As with most of life’s pivotal moments, I was wholly unprepared for The Call!
I’d previously submitted to three Harlequin blitzes for different lines, including Dare, and made it as far as submitting a full manuscript and resubmitting that full manuscript with edits without getting an offer. So when I submitted another chapter to the Dare Blitz, I had absolutely no expectations and was just looking forward to getting some insight on what exactly Harlequin was looking for in a book because I was clearly not delivering what they needed!
After submitting two more chapters to Dare, there was a lot of great feedback and requests for edits, which was exciting. Then there were more and more suggestions from different editors and I felt like maybe I was so hopeless as a writer that I needed extra attention! Finally, I went on vacation over the summer and didn’t submit the latest edited chapters as quickly as usual. When over a month passed without hearing from anyone, I thought for sure that I’d blown it. Then Hannah Rossiter emailed and asked if she could call me. Naturally, I assumed the new edit suggestions were so extensive that they couldn’t be contained within an email or that her hands might have cramped trying to type them all out.

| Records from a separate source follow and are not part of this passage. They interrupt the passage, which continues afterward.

Estimated by a model fitted to DFT

Q: What does surrogate HSE06 hybrid DFT give for Mo on Hf's site next to interstitial Li in monoclinic HfO2 (space group P21/c)?
A: The pairing energy for Mo_Hf⁺² + Liᵢ⁺¹ → (Mo_Hf-Liᵢ)⁺³ (energy cost of separating the pair) is -0.26 eV.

Surrogate-model predictions

Compound; Symmetry; Case; Theory; Remark; Result
SiC; P63mc; vacancy-assisted Lu on C sites (with V_C) with charge +1, 4H; estimated HSE06; -; activation energy for migration 6.06 eV
α-Al2O3; -; Cl_O substitution paired with a Na_Al substitution; surrogate HSE06; shallow levels aren't counted; location of ε(+1/0) above the valence band edge 1.14 eV
zinc-blende ZnSe; -; single S atom replacing Se as a nearest neighbour of a single Zn vacancy; ML-estimated HSE06; shallow levels aren't counted; CBM-referenced depth of ε(0/-1) 1.72 eV
polar orthorhombic HfO2; Pca21; H at an interstitial site directly beside a single Li interstitial; surrogate HSE06; -; binding energy for E_F pinned at the host's own trapped hole's level -0.07 eV
GaP; F-43m; Si_i in the -2 charge state, zinc-blende; ML-predicted HSE06; -; energy barrier for diffusion (excluding formation) 1.09 eV
wurtzite ZnO; -; Ag atom occupying a Zn site paired with Te on the O site; ML-predicted HSE06; -; fixed-charge binding energy for Ag_Zn(+1) + Te_O(+2) → Ag_Zn–Te_O(+3) 1.38 eV
2H-MoS2; P63/mmc; As substituting for S and Nb occupying one Mo site on neighbouring sites; ML-estimated HSE06; -; binding energy of the -1 complex -0.07 eV
β-Ga2O3; C2/m; Ga interstitial in the first coordination shell of O at an interstitial site; surrogate HSE06; -; association energy for Ga_i(+3) + O_i(0) → Ga_i–O_i(+3) 0.46 eV
hexagonal GaN; -; Mg substituting for Ga paired with Na in place of one Ga atom; ML-estimated HSE06; -; complex binding energy with E_F at mid-gap -0.7 eV
tetragonal ZrO2; -; +4 state of C(i); surrogate HSE06; -; rate-limiting migration barrier 1.43 eV
wurtzite AlN; P63mc; complex of an extra O atom between lattice sites and a single B atom replacing Al at nearest-neighbour separation; ML-HSE06; shallow levels aren't counted; +1/0 level relative to the VBM 0.78 eV
tetragonal SrTiO3; I4/mcm; nearest-neighbour pair of Li at an interstitial site and Fe occupying one Ti site; ML-predicted HSE06; shallow levels aren't counted; transition level above valence band (+3/+2) 0.37 eV
2H-WSe2; -; one F atom in place of a host Se atom paired with a vacancy left by a missing W atom at nearest-neighbour distance; surrogate HSE06; shallow levels aren't counted; transition level above valence band (0/-1) 0.46 eV
SiGe, ordered as zinc blende (the real alloy is random); -; O substituting for Ge adjacent to a single As atom replacing Si; ML-predicted HSE06; -; reaction energy gain for As_Si(+1) + O_Ge(-1) → As_Si–O_Ge(0) 1.4 eV
bixbyite In2O3; -; single Y atom replacing In and the As-on-O substitution on neighbouring sites; surrogate HSE06; -; Fermi-level-dependent binding energy at the host's own trapped hole's level 0.13 eV
zinc-blende InP; F-43m; Zr at an In site beside substitutional Cl on the P sublattice; estimated HSE06; shallow levels aren't counted; +1/0 level relative to the VBM 1.35 eV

Surrogate-model predictions

ML-estimated hybrid DFT (HSE06) predicts that the (N_O–N_i) defect complex in monoclinic HfO2 (space group P2_1/c) has a binding energy (positive if they attract) (N_O(+2) + N_i(+2) → N_O–N_i(+4)) of 0.96 eV. ML-estimated hybrid DFT (HSE06) predicts that the (Sc_C–v_Si) defect complex in 4H-CSi has a binding energy (positive if they attract) (between neutral defects) of 5.03 eV.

But surprise(!), it was The Call.
It was the middle of just another day, and afterwards, I retroactively appreciated that she emailed about the call first because I literally haven’t answered the phone without knowing who it was since the 90’s. And now, even if I know the person there’s only about a 20% chance that I’ll actually answer instead of responding with a text saying, why are you calling me?
At the point that the call came, I already knew Hannah had written a blog post about Love Island, which was a show I had obsessively binged four seasons of during the summer. Of course, no one I knew in America was watching it and I was desperate to talk to someone about it, so the prospect of this was nearly as heady as The Call itself!

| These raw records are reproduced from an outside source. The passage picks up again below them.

Estimates for ideal, clean interfaces

- film of KMgF$_3$ (110) (Pm$\bar{3}$m) on NaN$_3$ (11$\bar{2}$0) (R$\bar{3}$m): ML-estimated r2SCAN+rVV10 W$_{sep}$ 0.67 J/m^2
- film of KNbO$_3$ (100) (Amm2) on K$_2$Te (110) (Fm$\bar{3}$m): ML-estimated r2SCAN+rVV10 W$_{sep}$ 0.23 J/m^2
- film of Co (110) (Fm$\bar{3}$m) on TaN (10$\bar{1}$1) (P$\bar{6}$2m): ML-estimated r2SCAN+rVV10 W$_{sep}$ 3.33 J/m^2
- I41/amd YSi2(001) on P4/mmm MnPt(101): ML-estimated r2SCAN+rVV10 W$_{sep}$ 2.96 J/m^2
- film of W (100) (Im$\bar{3}$m) on MoB (001) (I4$_1$/amd): ML-estimated r2SCAN+rVV10 W$_{sep}$ 6.31 J/m^2
- film of V$_6$Si$_5$ (010) (Ibam) on W$_5$Si$_3$ (100) (I4/mcm): ML-estimated r2SCAN+rVV10 W$_{sep}$ 3.06 J/m^2
- film of Nb$_5$B$_6$ (010) (Cmmm) on NbGa$_3$ (112) (I4/mmm): ML-estimated r2SCAN+rVV10 W$_{sep}$ 3.9 J/m^2
- film of Rh$_2$S$_3$ (100) (Pbcn) on AgGaSe$_2$ (101) (I$\bar{4}$2d): ML-estimated r2SCAN+rVV10 W$_{sep}$ 0.63 J/m^2
- film of NbGe$_2$ (10$\bar{1}$0) (P6$_2$22) on MgCu$_2$ (110) (Fd$\bar{3}$m): ML-estimated r2SCAN+rVV10 W$_{sep}$ 3.14 J/m^2
- film of OsAs$_2$ (010) (Pnnm) on WS$_2$ (0001) (P6$_3$/mmc): ML-estimated r2SCAN+rVV10 W$_{sep}$ 0.45 J/m^2
- film of Pt$_6$Si$_5$ (001) (P2$_1$/m) on Cu$_3$AsS$_4$ (010) (Pmn2$_1$): ML-estimated r2SCAN+rVV10 (remark: this method failed a lab check: work of separation) W$_{sep}$ 1.66 J/m^2
- film of RbSmSe$_2$ (0001) (R$\bar{3}$m) on CuInTe$_2$ (110) (I$\bar{4}$2d): ML-estimated r2SCAN+rVV10 W$_{sep}$ 0.28 J/m^2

I’m obviously kidding, but it made me instantly feel like I’d finally found my place with Harlequin, Mills & Boon, and the Dare line.
I remember reading my first Harlequin, a Presents called The Wrong Mirror by Emma Darcy, when I was eleven. Even way back then it was already a very old, well-loved copy that my mom had hidden in the bottom of her dresser drawer, which made it feel forbidden and secret and obviously something I needed to have. I also think it was about a male tennis player? Which seems like such a random and unlikely occupation choice for a hero these days, but maybe John McEnroe really made an impression on my mom. Anyway, a friend and I totally stole it from her drawer and read the fun passages out loud at slumber parties. My mom finally caught me reading it under my covers with a flashlight one night and confiscated it, so I guess I’ll never know how good that hero was with a racket.
Even though my mom took the book back, the damage had already been done. Now that we knew what we were looking for, my high school friends and I were virtually ransacking the public library every couple of weeks carrying out armfuls of red and white paperbacks. One of those times I ran into a boy I really liked while holding an obscene number of romance novels. The top book on the pile, that he definitely saw, had people kissing passionately on it. We never ended up dating. It’s okay. He’s a rich lawyer now and it’s fine. Totally fine!
My friends and I read so much in high school that we named our binders after Harlequin romance authors. Two of my friends had Kate Hoffmans, but because I had to be different, mine was a Doreen Owens-Malek—what I thought was true vintage Harlequin. It was in this binder with those friends that I started writing my very first Harlequin romance novel. I’ve been going ever since.
So getting the call feels like literally being called to the mothership. When I heard the words two-book contract, I could barely believe that all that reading and “research” in high school had finally paid off! I immediately texted all my fellow romance reader friends to share the news and they were super excited too. They did wonder if I was going to write about sheikhs, but I said no. They were disappointed for a number of reasons, but perked up when I shared that it was for Dare, the new and spiciest line of books yet, replacing the Blaze series which we loved.
The fact that I got the call for Dare is even better than I could have imagined. I’m energized by the opportunity to write for the most explicit line yet. I’ve always had trouble staying inside the lines and I can’t wait to push the boundaries with sexy new heroes and bold, kick-ass heroines.
I hope I can live up to this new and daring line and follow all the awesome authors who are already part of it!